Every line of the records that holds the word "biaxial" should be copied out.

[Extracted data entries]
* * * * * * * * *

Q: What does r²SCAN+rVV10 give for the TMGa precursor adsorbed on a bare (10$\bar{1}$0)-oriented GaN substrate (molecular adsorption, coverage 1.01 nm⁻²) (remark: at best metastable, as a reacted form is lower in r2SCAN+rVV10)?
A: The shortest bond from adsorbate Ga to surface N is 2.09 Å and the largest change in Ga-C bond length on adsorption is 0.067 Å.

Dy2O2(CN2) in P-3m1 was studied in DFT (r2SCAN), where its volumetric mass density equals 6.80 g/cm3 and its decomposition energy (negative if stable) equals -71 meV atom⁻¹.

Within r²SCAN+rVV10, Ag2HgGeTeSe3 in Cm is found to have a volumetric mass density of 6.53 g/cm3, a decomposition energy (negative if stable) of 30 meV atom⁻¹ and a cohesive energy (E_coh) of 2.90 eV/atom.

Within DFT (r2SCAN), GeO in P212121 is found to have a volumetric mass density of 4.77 g/cm3, a decomposition energy (negative if stable) of 190 meV atom⁻¹ and a cohesive energy (E_coh) of 4.53 eV/atom.

Y2Re3Ru in P63/mmc was studied in DFT (r2SCAN), where its volumetric mass density equals 12.64 g/cm3, its decomposition energy (negative if stable) equals 3 meV atom⁻¹, its cohesive energy (E_coh) equals 6.45 eV/atom and its DOS at the Fermi level equals 1.03 per eV per atom.

Li2PtGa in F-43m was studied in DFT (r2SCAN), where its volumetric mass density equals 8.51 g/cm3, its decomposition energy (negative if stable) equals -46 meV atom⁻¹, its cohesive energy (E_coh) equals 3.61 eV/atom and its DOS at the Fermi level equals 0.33 per eV per atom.

In4Te3Se in P2/c was studied in r²SCAN+rVV10, where its volumetric mass density equals 6.73 g/cm3, its decomposition energy (negative if stable) equals 68 meV atom⁻¹, its cohesive energy (E_coh) equals 3.02 eV/atom and its DOS at the Fermi level equals 0.46 per eV per atom.

Within DFT (r2SCAN), LaTiSbO6 in P312 is found to have a volumetric mass density of 5.48 g/cm3, a decomposition energy (negative if stable) of 8 meV atom⁻¹ and a cohesive energy (E_coh) of 5.98 eV/atom.

Within DFT (r2SCAN), ordered CuIn0.5Ga0.5S2 in I-4 is found to have a volumetric mass density of 4.59 g/cm3, a decomposition energy (negative if stable) of 4 meV atom⁻¹ and a cohesive energy (E_coh) of 3.78 eV/atom.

With PBEsol, we obtain for NbTa₂TiO₈ (No. 71) (external pressure of 6 GPa) a mean atomic volume of 11 Å3/atom.
With HSE06, we obtain for TiZrO4 (R-3m) a calculated energy gap of 3.1 eV. As measured, TiZrO4 (alloy, Pbcn) has a band gap of 3.65 eV (diffuse reflectance at room temperature).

DFT results

AlInP₂(100) (P4̄m2) [zincblende (110)]/BaTi₂O₅(101̄) (C2) interface by r2SCAN+rVV10 → work of separation 1.35 J/m², shortest distance across 1.82 Å, interface dipole 1.01 eV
Computed values

Compound	Method	Most stable charge with Fermi level in mid gap [e]
Ni substituting for Mo in free-standing monolayer 2H-MoS2	rev-vdW-DF2	0.00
| formula | symmetry | system | functional | volume [Å³ per atom] | lab value |
|---|---|---|---|---|---|
| ZrTaNb2N4 | Pmm2 | -3% biaxial strain in the (001) plane | PBEsol | 10.3 | - |
| tetragonal NaSr2LaTi4O12 | #111 | -1.6% (001) biaxial strain | r²SCAN+D3(BJ) | 11.4 | - |
| rock-salt NbC | Fm-3m | -0.8% biaxial strain in the (001) plane | PBEsol | 10.8 | unstrained NbC (Fm-3m): volume = 11.16 Å³/atom (diffraction) |
| hcp Ag | #194 | uniaxially strained by +0.5% along [0001] | EAM (force field) | 17.3 | unstrained Ag (P63/mmc): volume = 17.81 Å³/atom (diffraction) |
| tetragonal BiGaO2Te | #107 | - | r²SCAN | 17.6 | - |
| trigonal ordered GaSe0.75S0.25 | #156 | - | rev-vdW-DF2 | 24.1 | - |
| orthorhombic P2TeO8 | #58 | - | PBE | 12.9 | - |
| monoclinic ScAlO3 | #15 | - | PBEsol | 9.4 | ScAlO3 (Pnma): volume = 9.30 Å³/atom (283 K, diffraction) |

Formula	Space group	Method	Remark	Result	experiment
Sc4RhPt2Zn	R-3m	r²SCAN	-	unscreened intraband plasma energy 4.68 eV; minimum Drude plasma frequency over polarization directions 4.50 eV; lowest volume plasmon energy Ep 12.52 eV; −ε′/ε″ (633 nm) 0.56; solar absorptance of an opaque sample 40 %; luminous transmittance T_lum for a 10 nm thin film 50 %	-
SrAgAs	P2₁/m	r²SCAN	-	cell volume per atom 23.9 Å^3/atom	SrAgAs (P63/mmc): volume 24.55 Å³/atom (diffraction)
BaOsGa₃	Pm3̄m	r²SCAN	-	Ba 5p electron count per atom (filled states) 5.9; band center ε_5p − EF of occupied Ba states -14.29 eV; Os 5d electron count per atom (filled states) 7.2; band center ε_5d − EF of occupied Os states -3.37 eV; Ga 4s electron count per atom (filled states) 1.3; band center ε_4s − EF of occupied Ga states -6.79 eV	-
ZnZrTe₂	Amm2	r²SCAN	metallic, and in good metals electrons carry most of the heat	bulk/shear modulus ratio 1.77; longitudinal sound velocity 3.84 km s⁻¹; transverse speed of sound 2.18 km s⁻¹; mean sound velocity vm 2.42 km s⁻¹; θ_Debye 250 K; minimum lattice thermal conductivity κ_min 0.55 W/(m·K)	-
TaRh₂Au	Pmmn	r²SCAN	-	electronic density of states at the Fermi level N(EF) 0.54 per eV per atom	-
Zr₃Ni	P4/mmm	r²SCAN	-	average QTAIM atomic volume of Zr 19.4 Å^3; average QTAIM atomic volume of Ni 19.3 Å^3	-
Sr₄BiPt₄O₁₁	P1̄	HSE06	-	largest absolute integrated magnetization in any Pt atomic sphere 0.36 Bohr magnetons; largest absolute integrated magnetization in any O atomic sphere 0.13 Bohr magnetons	-
Sc4Ru3Sn	R-3m	r²SCAN	-	ε′(633 nm) -0.63; imaginary part of the dielectric function at 633 nm 14	-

* * * * * * * * *

Answer area:
| ZrTaNb2N4 | Pmm2 | -3% biaxial strain in the (001) plane | PBEsol | 10.3 | - |
| tetragonal NaSr2LaTi4O12 | #111 | -1.6% (001) biaxial strain | r²SCAN+D3(BJ) | 11.4 | - |
| rock-salt NbC | Fm-3m | -0.8% biaxial strain in the (001) plane | PBEsol | 10.8 | unstrained NbC (Fm-3m): volume = 11.16 Å³/atom (diffraction) |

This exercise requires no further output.